Now let's move on and hook up our good old friend GDB and see what's what.

Setting up GDB with GEF

I tried a couple of different debuggers:

  • plain GDB
  • plain LLDB
  • llnode (a LLDB extension for node analysis)

While llnode may be regarded much better for V8 analysis, it's maintained to work with the latest LTS release of NODEJS, which may not be most up to date with V8 master. This may cause issues with extensions giving you faulty data.

IMO, GDB with GEF is the best way to go along with using /tools/gdbinit file.

Now that we are all setup, let's start taking a look at the source code and the control flow.

hello-world.cc under a debugger

From our previous post, we understand the major ideas about Isolates,isolate_scope(), handle_scope and Contexts. To summarize, this is what the object structures would look like:

With that picture in our head, let's keep going.

Tracing under a debugger

Our trace starts at the block scope where we are trying to execute an one liner javascript code:

...
    { 
      // Create a string containing the JavaScript source code.
      v8::Local<v8::String> source =
          v8::String::NewFromUtf8Literal(isolate, "'Hello' + ', World!'");

      // Compile the source code.
      v8::Local<v8::Script> script =
          v8::Script::Compile(context, source).ToLocalChecked();

      // Run the script to get the result.
      v8::Local<v8::Value> result = script->Run(context).ToLocalChecked();

      // Convert the result to an UTF8 string and print it.
      v8::String::Utf8Value utf8(isolate, result);
      printf("%s\n", *utf8);
    }
...

The first just prepares the provided command into a utf-8 encoded javascript type string object, placed inside the target V8 isolate. This will later be consumed by or compiler to generate the object code.

Compiling

v8::Script::Compile(context, source) is where the magic begins. If you trace out the call structure for this function call, constructor in api.cc. Next, compiler.cc is hit where the function CompileScriptOnMainThread does all the work which is required to get the script compiled and ready to run.

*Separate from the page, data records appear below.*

Compound; Symmetry; Case; measured; Theory; Mean atomic volume [Å3/atom]
BaIn2Ga2; I4/mmm, #139; at 4 GPa; -; r²SCAN+SOC; 24.1
PdPt2Bi2; R-3m; +2% biaxial strain in the (0001) plane; -; r²SCAN+SOC; 21.7
In5PSb4; R3m; +3% biaxial strain in the (0001) plane; -; GGA-PBEsol; 34.1
Mg5PdIn; P4/mmm; -; -; PBEsol+SOC; 20.9
tin(II) selenide; R-3m, #166; -; SnSe (Fm-3m): volume 27.27 Å³/atom (diffraction); LDA; 26.6
GaAl3N2P2; P3m1, #156; -; -; GGA-PBEsol; 15.3
B8 beryllium telluride; -; -; -; vdW-DF-cx; 19.2
MgPtPdAl; F-43m, #216; -; -; GGA-PBEsol; 14.7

This includes the flow hitting interpreter.cc and getting interpret. One good way is to use (gdb) rbreak filename.xx:. to break on all the functions of the file. This is what the backtrace looks like at that instance of time:

Running

Now that we have the code compiled and the env mostly setup, the only left out piece in the puzzle is, how does the code execute?

We see the run invocation on line 47. This line invokes v8::Script::Run which is responsible for handling the execution of the code in the provided context.

From the v8::Script::Run, Execution::Call is invoked which is responsible for setting up the remaining structures required to execute the interpret code and get back the result. Execution::Invoke is eventually invoked which converts the interpret intermediate bytecode into the platform-specific object code using GenerateCode and triggers the invocation of the code. Providing us the data in the structures we require.

Reflecting on this article

The main target of this post was to explore what main files and functions are touched during the compilation and execution of a simple example. More discussion on what code sections go what is described in this post.

The main idea to learn is while tracing have an idea of what file the control might hit and then use (gdb) rbreak filename:. or a similar eq to trace on a higher level rather than tracing the control flow line by line.